REQUIREMENT
According to the devices cgroup patch message, which capability must a task have in order to change other tasks' cgroups?

PASSAGE FOR REVIEW
LinuxLists.cc - [RFC PATCH 1/2] devices cgroup: allow can_attach() if ns

2013-07-23 18:16:14

Subject: [RFC PATCH 1/2] devices cgroup: allow can_attach() if ns_capable

We allow a task to change its own devices cgroup, or to change other tasks'
cgroups if it has CAP_SYS_ADMIN.

Also allow task A to change task B's cgroup if task A has CAP_SYS_ADMIN
with respect to task B - meaning A is root in the same userns, or A
created B's userns.

Signed-off-by: Serge Hallyn <[email protected]>
---
security/device_cgroup.c | 11 +++++++----
1 file changed, 7 insertions(+), 4 deletions(-)

diff --git a/security/device_cgroup.c b/security/device_cgroup.c
index 9760ecb6..8f5386ea 100644
--- a/security/device_cgroup.c
+++ b/security/device_cgroup.c
@@ -74,11 +74,14 @@ struct cgroup_subsys devices_subsys;
static int devcgroup_can_attach(struct cgroup *new_cgrp,
struct cgroup_taskset *set)
{
- struct task_struct *task = cgroup_taskset_first(set);
+ struct task_struct *t = cgroup_taskset_first(set);
+ int ret = 0;

- if (current != task && !capable(CAP_SYS_ADMIN))

DATASET CONTENT
Simulation summary

According to GGA-PBEsol, Ca3N [P63/mcm] (wavelength: 1064, thickness: 10) has a contrast of the reflectance between polarisations at 1064 nm of 9 points.

At the r2SCAN0 level, magnetoplumbite-type Al₁₂CaO₁₉ shows a volume of 9 Å³/atom.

TASK RESPONSE
CAP_SYS_ADMIN